Reality Check 1

Mirror Mirror on the Wall

Two Muslim football players brought over from Chechnya, totally anonymous and utterly clueless, are at the center of a local sports scandal. An extreme group of fans belonging to their hosting club, Beitar Jerusalem,  have begun a violent campaign to try and cancel this move. Full of hatred, racism, and common sense – some fans set fire to the club’s offices over the weekend – this campaign more than anything provides Israeli society with a harsh reality check, for it is not poor skills on the field that rile these fans, but the fact that the two players are Muslim.
Let there be no mistake, no matter how small this extreme group of fans is, the sad truth is that in Israel 2013, racism and violence are an every-day occurrence, not only in football, and not only against Arabs.
The club management and the police, who previously turned a blind eye at the activities of this group, are now set on eliminating it, probably because of the growing scrutiny by international and European football associations.  
The remedy for this epidemic is in the education system, starting from first grade. The poor penal systems for minors and adults alike are also at fault.  Beitar Jerusalem is not the problem, but it successfully mirrors Israeli society.

March of the Folly

I could not believe my ears, or eyes to be more accurate, when I read that Israel is considering creating a buffer zone reaching up to 10 miles into Syria to secure itself from fundamentalist rebels on the other side of the border. The proposal, which has been already presented to Netanyahu, is intended to secure the 47-mile border against a growing Islamist threat if Assad’s embattled regime loses control of the area.
Am I the only one with a strong sense of déjà vu? The Lebanese security zone that was set up in 1985 and lasted until 2000, bled Israel both materially and emotionally, and ended with a debatable retreat leaving in its wake an emboldened and very much strengthened guerrilla organization that is now listed high enough on Israel’s list of threats.
I served in this security zone for over a year – and witnessed the crippling defensive bogging down of the finest military in the Middle East.

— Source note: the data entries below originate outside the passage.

Na 3.991 -4.114 5.737
Se 6.639 -5.166 6.068
Se 6.738 2.91 6.07
Se 2.639 1.383 6.218
Se 5.075 -1.227 6.277
Si 3.806 0.086 7.693
K 7.999 0.075 7.674
Al 7.999 4.114 7.723
Al 7.826 -3.982 7.763
Se 6.461 -2.668 9.235
Se 2.542 -1.128 9.156
Se 10.853 -1.009 9.185
Te 5.209 1.537 9.2
Se 6.776 5.497 9.26
Se 9.126 2.801 9.366
Se 8.918 -5.292 9.452
Na 11.771 -3.703 10.416
Al 12.201 0.312 10.689
Si 7.96 4.193 10.729
Si 7.682 -3.849 10.754
Al 3.747 0.11 10.815
Te 9.24 -2.52 12.18
Se 6.594 3.104 12.214
Se 6.305 -4.83 12.304
Se 2.497 1.481 12.327
Te 9.454 5.532 12.26
Se 13.082 -1.224 12.438
Se 10.764 1.449 12.355
Se 4.946 -1.122 12.481
K 15.884 0.21 13.5
K 7.844 0.299 13.717
Si 11.88 0.112 13.806
Si 3.698 0.249 13.826
Al 7.725 -3.736 13.935
Al 7.87 4.263 13.896
Se 10.543 -1.095 15.229
Te 5.068 1.731 15.34
Te 13.239 1.579 15.368
Se 9.005 -5.002 15.5
Se 6.549 -2.388 15.516
Se 9.13 2.954 15.465
Se 6.599 5.483 15.486
Na 11.732 -3.704 16.682
Si 7.748 -3.731 16.921
Al 11.694 0.101 16.943
Si 7.872 4.224 16.901
Na 11.806 3.942 17.209
K 15.581 0.441 17.932
Se 12.86 -1.286 18.444
Se 10.451 1.474 18.389
Te 9.377 5.583 18.399
Te 9.237 -2.491 18.511
Si 11.936 0.38 19.94
Te 12.343 2.848 21.475
Te 14.328 0.835 21.689

One interstitial Na atom (Al8K4Na5Se24Si8Te8, charge +1), relaxed in r2SCAN+rVV10:
57
Lattice="-0.2256 0.2274 12.3241 7.7255 -8.0557 6.1792 8.2306 8.2876 6.1624" pbc="T T T"
Se 2.76 -1.245 3.048
Na 3.876 -4.004 4.421
Al 3.916 0.067 4.696
Na 4.194 4.183 4.72
Se 6.487 -5.18 6.079
Se 6.76 3.003 6.094
Se 2.683 1.409 6.24
Se 5.158 -1.196 6.298
Al 7.741 -3.966 7.736
Si 3.919 0.126 7.692
K 7.987 0.131 7.75
Al 8.062 4.204 7.739
K 8.203 8.295 7.705
Se 10.754 -1.238 9.199
Se 2.651 -1.096 9.178
Te 5.255 1.608 9.239
Se 9.01 -5.239 9.343
Se 6.482 -2.687 9.323
Se 6.753 5.493 9.292
Se 9.266 2.927 9.367
Na 3.734 -3.841 10.565
Si 7.741 -3.959 10.75
Si 8.004 4.241 10.751
Al 11.891 0.081 10.864
Al 3.794 0.189 10.853
Se 6.383 -5.09 12.217
Se 6.7 3.076 12.25
Te 9.21 -2.597 12.275
Te 9.517 5.568 12.254
Se 10.613 1.437 12.358
Se 2.519 1.479 12.417
Se 13.073 -1.181 12.531
Se 4.999 -1.116 12.46
Na 3.982 4.094 13.194
K 7.828 0.239 13.816
K 8.11 8.39 13.779
Al 7.615 -3.906 13.902
Si 3.766 0.2 13.863
Si 11.817 0.218 13.861
Al 7.982 4.267 13.912
Na 11.554 -3.685 14.855
Se 10.529 -0.98 15.36
Te 5.128 1.719 15.365
Te 13.179 1.669 15.395
Se 6.631 5.559 15.433
Se 8.86 -5.172 15.522
Se 6.353 -2.598 15.46
Se 9.16 3.006 15.566
Si 7.611 -3.845 16.912
Si 7.885 4.341 16.916
Al 11.772 0.218 17.042
Te 9.071 -2.441 18.393
Te 9.378 5.711 18.395
Se 12.994 -1.08 18.642
Se 10.526 1.529 18.596
Si 11.764 0.266 20.041
Te 13.118 1.732 21.569

One interstitial Al atom (Al9K4Na4Se24Si8Te8, charge +3), loosely relaxed in r2SCAN+rVV10:
57
Lattice="-0.2256 0.2274 12.3241 7.7255 -8.0557 6.1792 8.2306 8.2876 6.1624" pbc="T T T"
Se 2.758 -1.095 2.973
Na 4.193 -3.681 4.503
Al 3.766 0.352 4.576
Na 4.032 4.139 5.312
Se 5.195 -0.931 6.015
Se 6.682 2.883 6.04
Se 6.676 -5.179 6.101
Se 2.638 1.548 6.275
Si 3.975 0.198 7.59
K 8.047 -0.049 7.735
Al 7.952 4.177 7.663
Al 7.889 -4.123 7.869
Se 2.754 -1.157 8.992
Se 6.509 -2.729 9.232
Se 10.874 -1.345 9.207
Te 5.344 1.568 9.195
Se 6.685 5.594 9.169
Se 9.12 2.963 9.377
Se 8.859 -5.425 9.588
Na 3.782 -3.811 10.536
Al 3.795 0.143 10.727
Si 7.925 4.412 10.65
Si 7.64 -3.935 10.825
Al 11.897 0.058 10.924
Te 9.106 -2.463 12.236
Se 2.315 1.361 12.151
Se 6.467 3.333 12.225
Te 9.503 5.647 12.165
Se 6.253 -4.913 12.375
Se 10.564 1.387 12.39
Se 4.978 -1.029 12.461
Se 13.023 -1.231 12.581
Al 4.751 4.723 13.609
Si 3.613 0.319 13.668
K 7.625 -7.852 13.801
K 15.851 0.217 13.817
Al 8.058 4.325 13.835
Si 11.746 0.163 13.91
K 7.688 0.318 13.874
Al 7.681 -3.795 13.964
Te 4.796 2.167 15.05
Se 6.549 5.574 15.32
Se 8.983 -5.218 15.428
Na 11.612 -3.716 15.407
Se 10.424 -1.041 15.392
Te 13.118 1.602 15.46
Se 9.063 2.947 15.47
Se 6.731 -2.468 15.731
Si 7.768 4.209 16.864
Si 7.934 -3.955 16.999
Al 11.63 0.175 17.037
Te 9.23 5.678 18.246
Te 9.612 -2.82 18.672
Se 13.031 -1.076 18.68
Se 10.517 1.511 18.659
Si 11.775 0.319 20.124
Te 13.105 1.77 21.653

One interstitial Al atom (Al9K4Na4Se24Si8Te8, charge +2, atomic moments summing to 0.5 μB), loosely relaxed in r2SCAN+rVV10:
57
Lattice="-0.2256 0.2274 12.3241 7.7255 -8.0557 6.1792 8.2306 8.2876 6.1624" pbc="T T T"
Se 2.75 -1.166 2.991
Na 4.109 -3.725 4.526
Al 3.873 0.189 4.613
Na 4.015 4.06 5.103
Se 6.576 -5.156 6.075
Se 5.193 -1.096 6.15
Se 6.708 2.927 6.052
Se 2.669 1.444 6.242
Si 3.951 0.132 7.632
K 8.029 -0.002 7.712
Al 7.977 4.181 7.698
Al 7.841 -4.053 7.794
Se 2.699 -1.153 9.076
Se 6.486 -2.711 9.246
Se 10.848 -1.291 9.181
Te 5.313 1.548 9.205
Se 6.694 5.57 9.205
Se 9.142 2.948 9.393
Se 8.924 -5.342 9.484
Na 3.791 -3.803 10.549
Si 7.934 4.374 10.69
Si 7.666 -3.941 10.776
Al 3.78 0.151 10.786
Al 11.888 0.087 10.894
Te 9.13 -2.507 12.235
Te 9.504 5.647 12.182
Se 6.281 -4.978 12.292
Se 2.413 1.43 12.258
Se 6.518 3.303 12.259
Se 10.573 1.416 12.377
Se 13.026 -1.207 12.547
Se 4.986 -1.075 12.457
Si 3.678 0.276 13.745
Al 4.701 4.766 13.662
K 7.64 -7.845 13.828
K 15.884 0.24 13.805
K 7.735 0.294 13.831
Al 7.621 -3.814 13.918
Si 11.766 0.185 13.882
Al 8.063 4.33 13.864
Te 4.967 1.93 15.212
Se 10.458 -1.007 15.382
Te 13.141 1.637 15.417
Se 6.635 5.616 15.376
Se 8.897 -5.162 15.458
Na 11.569 -3.729 15.466
Se 9.104 2.97 15.499
Se 6.53 -2.478 15.582
Si 7.826 4.255 16.891
Si 7.765 -3.85 16.952
Al 11.678 0.218 17.025
Te 9.299 5.674 18.324
Te 9.37 -2.651 18.521
Se 10.521 1.542 18.627
Se 13.069 -0.998 18.658
Si 11.78 0.345 20.091
Te 13.1 1.798 21.629

One interstitial Si atom (Al8K4Na4Se24Si9Te8, charge +4), loosely relaxed in r2SCAN+rVV10:
57
Lattice="-0.2256 0.2274 12.3241 7.7255 -8.0557 6.1792 8.2306 8.2876 6.1624" pbc="T T T"
Se 2.473 -0.806 3.037
Na 3.777 -3.654 3.94
Al 4.043 0.172 4.648
Si 0.728 0.715 4.613
Se 6.34 -5.119 6.006
Se 6.9 3.015 6.044
Se 5.019 -1.316 6.21
Se 2.574 1.424 6.188
K 7.932 0.196 7.636
Al 7.533 -4.041 7.729
Si 3.824 -0.051 7.682
Al 8.171 4.217 7.703
Te 5.129 1.6 9.038
Se 6.694 5.527 9.116
Se 2.664 -1.235 9.22
Se 10.643 -0.941 9.221
Se 9.019 -5.311 9.384
Se 6.297 -2.871 9.408
Se 9.318 3.075 9.499
Na 11.943 -3.648 10.704
Si 7.885 4.39 10.667
Si 7.726 -3.95 10.806
Al 3.798 0.208 10.822
Al 11.887 0.278 10.891
Te 9.123 6.091 12.123
Te 9.183 -2.54 12.225
Se 6.575 3.286 12.172
Se 6.665 -5.384 12.264
Se 13.046 -1.28 12.335
Se 2.565 1.708 12.257
Se 4.918 -0.975 12.586
Se 10.856 1.531 12.667
K 15.888 0.252 12.978
K 7.886 0.343 13.828
Si 3.715 0.529 13.802
Al 7.769 -3.906 13.945
Si 11.989 -0.019 13.893
Al 7.728 4.534 13.862
K 7.573 -7.884 14.553
Se 9.141 3.231 15.31
Se 6.438 -2.536 15.404
Se 10.665 -1.146 15.387
Te 5.142 1.885 15.37
Te 13.618 1.219 15.482
Se 8.967 -5.06 15.637
Se 6.576 5.704 15.573
Na 11.854 4.107 16.592
Na 11.624 -3.777 16.918
Si 7.968 4.419 16.886
Si 7.595 -3.768 16.959
Al 11.781 0.128 17.071
Se 10.511 1.613 18.415
Te 9.578 5.645 18.387
Te 9.022 -2.49 18.602
Se 12.976 -0.993 18.791
Si 11.685 0.469 20.03
Te 12.963 2.015 21.539

Se in place of one K atom (Al8K3Na4Se25Si8Te8, charge +1), loosely relaxed in r2SCAN+rVV10:
56
Lattice="-0.2256 0.2274 12.3241 7.7255 -8.0557 6.1792 8.2306 8.2876 6.1624" pbc="T T T"
Se 2.551 -1.314 3.146
Na 3.837 -3.84 4.37
Al 3.813 0.024 4.705
Se 6.691 -5.325 6.1
Se 6.567 3.104 6.115
Se 8.185 8.135 6.139
Se 5.114 -1.237 6.283
Se 2.628 1.343 6.293
K 7.962 0.143 7.566
Si 3.857 0.046 7.707
Al 7.952 -4.089 7.768
Al 7.737 4.271 7.857
Se 6.652 -2.664 9.21
Se 2.584 -1.255 9.152
Se 10.719 -0.927 9.262
Te 5.203 1.445 9.332
Se 9.128 2.998 9.322
Se 9.088 -5.282 9.48
Se 6.597 5.562 9.464
Na 3.936 -3.852 10.044
Na 11.641 -3.78 10.181
Si 7.835 -3.866 10.767
Al 11.989 0.375 10.826
Si 7.915 4.252 10.811
Al 3.693 -0.009 10.866
Se 6.418 -4.92 12.232
Te 9.306 -2.493 12.283
Se 6.621 3.079 12.3
Te 9.442 5.566 12.309
Se 13.371 -0.902 12.4
Se 2.194 1.195 12.383
Se 4.836 -1.254 12.546
Se 10.808 1.617 12.479
K 7.556 -7.884 13.831
Al 7.732 -3.819 13.909
Si 3.548 0.036 13.92
K 7.873 0.287 13.9
Si 12.099 0.391 13.905
Al 7.854 4.323 13.942
Se 10.78 -0.9 15.278
Te 4.93 1.649 15.272
Se 6.487 5.657 15.429
Se 8.97 -5.16 15.478
Te 13.554 1.645 15.477
Se 6.477 -2.58 15.551
Se 9.049 3.149 15.68
Na 11.652 -3.723 16.339
Si 7.764 -3.877 16.933
Si 7.66 4.443 16.939
Al 11.888 0.354 17.023
Te 9.292 -2.571 18.434
Se 10.507 1.651 18.493
Te 9.068 5.925 18.525
Se 12.972 -0.943 18.711
Si 11.73 0.458 20.013
Te 13.087 2.026 21.452

Se in place of one K atom (Al8K3Na4Se25Si8Te8, charge -1), loosely relaxed in r2SCAN+rVV10:
56
Lattice="-0.2256 0.2274 12.3241 7.7255 -8.0557 6.1792 8.2306 8.2876 6.1624" pbc="T T T"
Se 2.672 -1.248 2.999
Na 3.983 -3.729 4.395
Al 3.875 0.033 4.637
Se 6.334 -5.128 5.843
Se 6.72 3.013 6.012
Se 5.142 -1.255 6.228
Se 2.639 1.304 6.233
Si 3.892 0.031 7.651
K 7.965 -0.007 7.654
K -0.097 0.134 7.743
Al 7.946 4.264 7.68
Al 7.664 -4.586 7.844
Se 7.054 -6.728 8.968
Se 10.82 -1.147 9.038
Se 2.677 -1.241 9.138
Se 6.548 -2.889 9.237
Te 5.252 1.503 9.182
Se 9.179 2.955 9.269
Se 6.623 5.477 9.254
Se 9.54 -4.954 9.497
Si 7.929 -3.921 10.728
Al 11.893 0.192 10.71
Si 7.912 4.246 10.669
Na 11.975 -3.716 10.819
Al 3.761 0.112 10.805
Na 3.866 4.097 10.753
Na 3.985 -3.69 11.198
Se 6.566 -5.074 12.212
Se 10.432 1.361 12.2
Se 6.585 3.112 12.177
Te 9.432 5.566 12.184
Te 9.258 -2.452 12.261
Se 2.415 1.359 12.317
Se 4.997 -1.119 12.449
Se 13.139 -1.018 12.371
Si 11.685 0.134 13.654
Si 3.672 0.194 13.815
K 7.767 0.264 13.831
Al 7.873 4.288 13.831
Al 7.737 -3.809 13.88
Te 12.805 1.952 15.085
Se 10.561 -1.035 15.296
Te 5.056 1.69 15.305
Se 6.463 -2.468 15.403
Se 6.593 5.598 15.375
Se 8.896 -5.109 15.511
Se 9.066 3.014 15.468
Si 7.604 -3.789 16.895
Al 11.709 0.31 16.905
Si 7.853 4.372 16.861
Te 9.239 5.816 18.356
Se 13.076 -0.839 18.461
Se 10.442 1.602 18.452
Te 9.077 -2.721 18.57
Si 11.768 0.399 19.89
Te 13.049 1.922 21.424

Se in place of one K atom (Al8K3Na4Se25Si8Te8, charge -3), relaxed in r2SCAN+rVV10:
56
Lattice="-0.2256 0.2274 12.3241 7.7255 -8.0557 6.1792 8.2306 8.2876 6.1624" pbc="T T T"
Se 2.883 -1.22 3.098
Na 3.795 -3.884 4.237
Na 4.609 4.433 4.65
Al 4.011 0.073 4.709
Se 6.384 -5.096 5.978
Se 6.899 3.067 6.006
Se 2.658 1.327 6.25
Se 5.161 -1.238 6.358
K 7.95 0.227 7.605
Al 7.923 4.51 7.628
Al 7.693 -4.112 7.737
Si 3.886 0.088 7.719
Se 8.144 8.222 7.908
Se 10.681 -1.127 9.095
Se 2.611 -1.099 9.235
Te 5.251 1.571 9.208
Se 9.252 3.119 9.178
Se 6.474 -2.698 9.276
Se 8.835 -5.395 9.371
Se 6.458 5.356 9.361
Si 7.745 -3.95 10.723
Si 7.909 4.221 10.657
Al 11.832 0.146 10.785
Na 4.01 4.178 10.816
Al 3.834 0.175 10.897
Te 9.285 -2.615 12.209
Se 6.674 3.003 12.173
Te 9.433 5.565 12.163
Se 6.388 -5.017 12.258
Se 10.58 1.465 12.312
Se 13.091 -1.087 12.357
Se 2.652 1.565 12.4
Se 5.02 -1.123 12.502
K 7.84 0.199 13.767
Si 11.848 0.21 13.77
K 8.071 8.374 13.807
Al 7.699 -3.85 13.875
Si 3.805 0.259 13.888
Al 7.965 4.172 13.853
Se 10.606 -1.044 15.278
Te 13.213 1.673 15.307
Se 9.137 2.773 15.329
Se 6.423 -2.501 15.402
Te 5.169 1.772 15.396
Se 6.844 5.578 15.381
Se 8.855 -5.126 15.539
Na 11.57 4.296 16.163
Si 7.579 -3.783 16.904
Al 11.723 0.324 16.909
Si 8.3 4.445 16.942
Te 9.083 -2.519 18.458
Se 10.438 1.606 18.474
Se 12.944 -0.954 18.556
Te 8.853 6.668 18.673
Si 11.686 0.361 19.93
Te 13.029 1.837 21.462

Se in place of one K atom (Al8K3Na4Se25Si8Te8, charge -2, atomic moments summing to 0.6 μB), relaxed in r2SCAN+rVV10:
56
Lattice="-0.2256 0.2274 12.3241 7.7255 -8.0557 6.1792 8.2306 8.2876 6.1624" pbc="T T T"
Se 2.946 -1.223 3.035
Na 4.389 4.381 4.614
Al 4.021 0.097 4.687
Se 6.484 -5.184 6.041
Se 6.812 3.054 5.954
Se 2.652 1.319 6.225
Se 5.149 -1.254 6.312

I am no military strategist, but surely our experience in Lebanon, added to other past and present examples such as Vietnam, Iraq, and Afghanistan, are proof enough of the folly in trying to deal conventionally with guerrilla warfare? Do we really want to become the focal point for world jihad?
I seriously hope that the low level of media coverage of this idea reflects its insignificance rather than its significance.